The military axis between Moscow and Tehran began in the wake of the violent Syrian uprising against President Bashar Al-Assad in 2011.
Iranian proxy militias and Russian troops, including the notorious Wagner mercenary group, helped the Syrian Army defeat the various opposition forces, who were attempting to overthrow the Assad regime.
The relationship between Iran and Russia was further reinforced following Putin’s invasion of Ukraine in February 2022.
Iran began supplying Russia with thousands of drones, which have been predominantly used to target Ukrainian civilians.
In return, as well as large amounts of cash, Iran wants advanced Russian combat planes, air defence systems and other munitions.
Iran said in November that it had finalised arrangements for Russia to provide it with Su-35 fighter jets, Mi-28 attack helicopters and Yak-130 pilot training aircraft.
Russia has also provided cyber technology to Iran as well as Western weapons captured in Ukraine, including British and American anti-tank systems, earmarked for reverse engineering. Some western intelligence officials believe Russia may even be providing assistance to Tehran’s nuclear programme, prioritising a closer relationship with Iran above Moscow’s previous concerns over nuclear proliferation.
Deputy Director of the European Council on Foreign Relations’ MENA programme, Ellie Geranmayeh, underscored the weight of the burgeoning military relationship between Tehran and Moscow.
She said: “Tehran’s military contribution to Russia’s war effort has made an enormous difference to Russia’s ability to persevere in a difficult conflict.
“Iran, once a secondary player, is now one of Russia’s most significant collaborators in the war in Ukraine.
“These developments… also have the potential to provide Iran with a stronger military hand in the Middle East.’
Iran and Russia are determined to reduce their reliance on Western-led systems and are in the process of ramping up bilateral investment and establishing platforms designed to revitalise each other’s economies and boost trade.
More evidence of this lies in the construction of the International North-South Transport Corridor (INSTC) – an initiative created by Russia, Iran and India back in 2002 that aimed to develop infrastructure to facilitate trade and development between the three nations, as well as other countries like Azerbaijan.
The project had lagged behind schedule for decades and is still far from fully operational. But Russia last year made huge investments in the programme, particularly the construction of hundreds of miles of railway from northern Iran into Azerbaijan and Russia’s southern Dagestan province.
Senior Researcher at Russia’s Academy of Sciences Lana Ravandi Fadai said of the project: “The North-South ITC opens access to the seaports of Iran for Russia, as well as to the markets of Pakistan, India and Southeast Asia.

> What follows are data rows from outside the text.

Relaxed point defects in Sc5Sb4Bi (P63/mmc)

Each is one defect in a periodic cell, named by the atoms that it adds and removes. Nearby atoms may have rearranged, and its site needn't be the most stable one. Unless it was free, the lattice is the bulk crystal's, which may come from another functional.

One interstitial H atom (Bi8HSb32Sc40), relaxed in r2SCAN+rVV10 with the lattice free:
81
Lattice="-4.1524 -7.2132 0 -8.3047 0 0 0 0 -34.146" pbc="T T T"
Sb -8.302 -4.82 -32.459
Sb -4.153 -4.82 -32.459
Sb -6.228 -1.215 -32.46
Sb -2.075 -1.215 -32.46
Sc -10.38 -6.027 -30.789
Sc -6.228 -6.028 -30.788
Sc -8.305 -2.42 -30.787
Sc -4.151 -2.42 -30.787
Sb -10.38 -3.625 -29.083
Sb -6.228 -3.625 -29.083
Sb -8.303 -0.018 -29.083
Sb -4.152 -0.018 -29.083
Sc -8.304 -4.829 -27.435
Sc -4.152 -4.829 -27.435
Sc -6.228 -1.223 -27.436
Sc -2.075 -1.223 -27.436
Bi -10.38 -6.035 -25.615
Bi -6.228 -6.034 -25.615
Bi -8.305 -2.427 -25.615
Bi -4.151 -2.427 -25.615
Sc -8.304 -4.829 -23.794
Sc -4.152 -4.829 -23.794
Sc -6.228 -1.223 -23.794
Sc -2.075 -1.223 -23.793
Sb -10.38 -3.625 -22.146
Sb -6.228 -3.625 -22.146
Sb -8.303 -0.018 -22.146
Sb -4.152 -0.018 -22.146
Sc -10.38 -6.027 -20.441
Sc -6.228 -6.028 -20.441
Sc -8.305 -2.42 -20.442
Sc -4.151 -2.42 -20.442
Sb -8.302 -4.82 -18.77
Sb -4.153 -4.82 -18.77
Sb -6.228 -1.215 -18.769
Sb -2.075 -1.215 -18.769
Sc -10.38 -3.62 -17.085
Sc -6.228 -3.617 -17.08
Sc -8.303 -0.007 -17.085
Sc -4.152 -0.007 -17.085
Sb -10.38 -6.018 -15.395
Sb -6.228 -6.019 -15.394
Sb -8.311 -2.408 -15.399
Sb -4.145 -2.408 -15.399
Sc -8.304 -4.802 -13.731
Sc -4.152 -4.802 -13.731
Sc -6.228 -1.218 -13.737
Sc -2.075 -1.205 -13.716
Sb -12.432 -7.205 -12.038
Sb -8.328 -7.205 -12.038
Sb -10.38 -3.614 -12.001
Sb -6.228 -3.613 -12.022
Sc -6.228 -6.068 -10.429
Sc -8.302 -2.371 -10.389
Sc -4.153 -2.371 -10.389
Sc -10.38 -6.012 -10.343
H -10.38 -5.144 -8.542
Bi -8.131 -4.739 -8.542
Bi -4.325 -4.739 -8.542
Bi -6.228 -1.196 -8.542
Bi -2.075 -1.216 -8.542
Sc -6.228 -6.068 -6.654
Sc -10.38 -6.012 -6.74
Sc -8.302 -2.371 -6.694
Sc -4.153 -2.371 -6.694
Sb -10.38 -3.614 -5.082
Sb -6.228 -3.613 -5.061
Sb -12.432 -7.205 -5.046
Sb -8.328 -7.205 -5.046
Sc -8.304 -4.802 -3.352
Sc -4.152 -4.802 -3.352
Sc -2.075 -1.205 -3.367
Sc -6.228 -1.218 -3.346
Sb -10.38 -6.018 -1.688
Sb -6.228 -6.019 -1.689
Sb -8.311 -2.408 -1.684
Sb -4.145 -2.408 -1.684
Sc -10.38 -3.62 0.001
Sc -6.228 -3.617 -0.003
Sc -8.303 -0.007 0.002
Sc -4.152 -0.007 0.002

Relaxed surfaces of NaTbS2 (Fd-3m)

Miller indices refer to the conventional cell with roughly a = 11.3 Å. A slab's termination, or an adsorbate's site, needn't be the most stable one. Unless it was free, the lattice is the bulk crystal's, which may come from another functional.

A (100) slab (8 Na, 16 S and 8 Tb atoms), relaxed in r2SCAN:
32
Lattice="8.0141 0 0 0 8.0141 0 0 0 24.0299" pbc="T T F"
S 6.011 1.844 7.659
S 6.011 6.17 7.659
S 2.004 1.864 7.829
Na 4.099 4.007 7.758
Na 7.922 4.007 7.758
S 2.004 6.15 7.829
Tb 4.068 0 7.935
Tb 7.953 0 7.935
Na 6.011 2.032 10.543
Na 6.011 5.982 10.543
S 0.103 0 10.575
S 3.904 0 10.575
Tb 2.004 2.031 10.575
Tb 2.004 5.983 10.575
S 0.101 4.007 10.681
S 3.906 4.007 10.681
S 2.004 2.104 13.349
S 2.004 5.91 13.349
Na 0.028 0 13.487
Na 3.979 0 13.487
S 6.011 2.107 13.455
Tb 0.027 4.007 13.455
Tb 3.98 4.007 13.455
S 6.011 5.907 13.455
Tb 6.011 1.943 16.095
Tb 6.011 6.072 16.095
S 4.146 4.007 16.201
S 7.875 4.007 16.201
Na 2.004 1.911 16.272
Na 2.004 6.103 16.272
S 4.167 0 16.37
S 7.854 0 16.37

Relaxed structures: R-3m PtCoO2(0001) on P-3m1 Ti2O(0001)

1 cell of PtCoO2(0001) on 1 of Ti2O(0001), with [11-20] along [11-20]; the film is strained by +4.7% and +4.7% in the plane and −1.7% along its normal. The learned potential PET-MAD placed the film on the substrate, for up to three pairs of terminations. DFT then relaxed up to 6 Å on each side of the interface, with the rest of the substrate held and the rest of the film rigid, and the same atoms of each slab alone.

The interface (2 Co, 7 O, 2 Pt and 6 Ti atoms), relaxed in r2SCAN+rVV10:
17
Lattice="2.9481 0 0 -1.4741 2.5532 0 0 0 38.4" pbc="T T F"
O -0.001 0.003 6.937
Ti -0.001 1.705 7.823
Ti 1.474 0.85 10.172
O 0 0 11.434
Ti 0 1.702 12.731
Ti 1.472 0.848 14.955
O 1.47 2.551 16.239
Ti -0.006 1.7 17.55
Ti 1.468 0.845 19.811
Pt 1.464 2.544 21.752
O 1.463 2.541 23.923
Co -0.012 1.69 24.836
O 1.463 0.838 25.749
Pt 1.464 0.837 27.746
O 1.465 0.839 29.718
Co 1.465 2.542 30.662
O -0.009 1.691 31.484

The strained slab of R-3m PtCoO2(0001) alone (2 Co, 4 O and 2 Pt atoms), relaxed in r2SCAN+rVV10:
8
Lattice="2.9481 0 0 -1.4741 2.5532 0 0 0 23.04" pbc="T T F"
Pt 1.45 2.538 6.746
O 1.461 2.53 8.745
Co -0.013 1.679 9.659
O 1.46 0.828 10.578
Pt 1.458 0.827 12.578
O 1.46 0.829 14.55
Co 1.459 2.532 15.495
O -0.014 1.681 16.317

The interface (2 Co, 7 O, 2 Pt and 6 Ti atoms), relaxed in r2SCAN+rVV10:
17
Lattice="2.9481 0 0 -1.4741 2.5532 0 0 0 38.4" pbc="T T F"
O -0.001 0.003 7.173
Ti -0.001 1.705 8.059
Ti 1.474 0.85 10.408
O 0 0 11.671
Ti 0 1.702 12.967
Ti 1.478 0.847 15.194
O -1.471 2.549 16.482
Ti 0.002 1.698 17.78
Ti 1.476 0.847 19.995
O -1.469 2.546 21.284
Co 1.474 0.843 22.557
O 0.001 1.694 23.41
Pt 0.002 1.695 25.404
O 0.004 1.694 27.389
Co 1.478 2.544 28.305
O 1.477 0.844 29.201
Pt 1.465 0.852 31.239

The strained slab of R-3m PtCoO2(0001) alone (2 Co, 4 O and 2 Pt atoms), relaxed in r2SCAN+rVV10:
8
Lattice="2.9481 0 0 -1.4741 2.5532 0 0 0 23.04" pbc="T T F"
O -1.464 2.549 6.711
Co 1.485 0.847 7.549
O 0.01 1.698 8.491
Pt 0.009 1.698 10.467
O 0.009 1.697 12.467
Co -1.465 2.547 13.383
O 1.483 0.847 14.279
Pt 1.471 0.855 16.316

“These are the countries and regions that are rapidly growing economically, and interaction with those markets will help Russia find a pillar for further development of its economy in the situation of a de facto blockade by the West.”
Tehran’s ever-strengthening links with Moscow are vital to helping the Islamic Republic gain more prominence and sway in the international arena.
But the strategic relationship, which could very quickly become the most dominant in the Middle East also comes with significant risks for NATO and pro-western countries.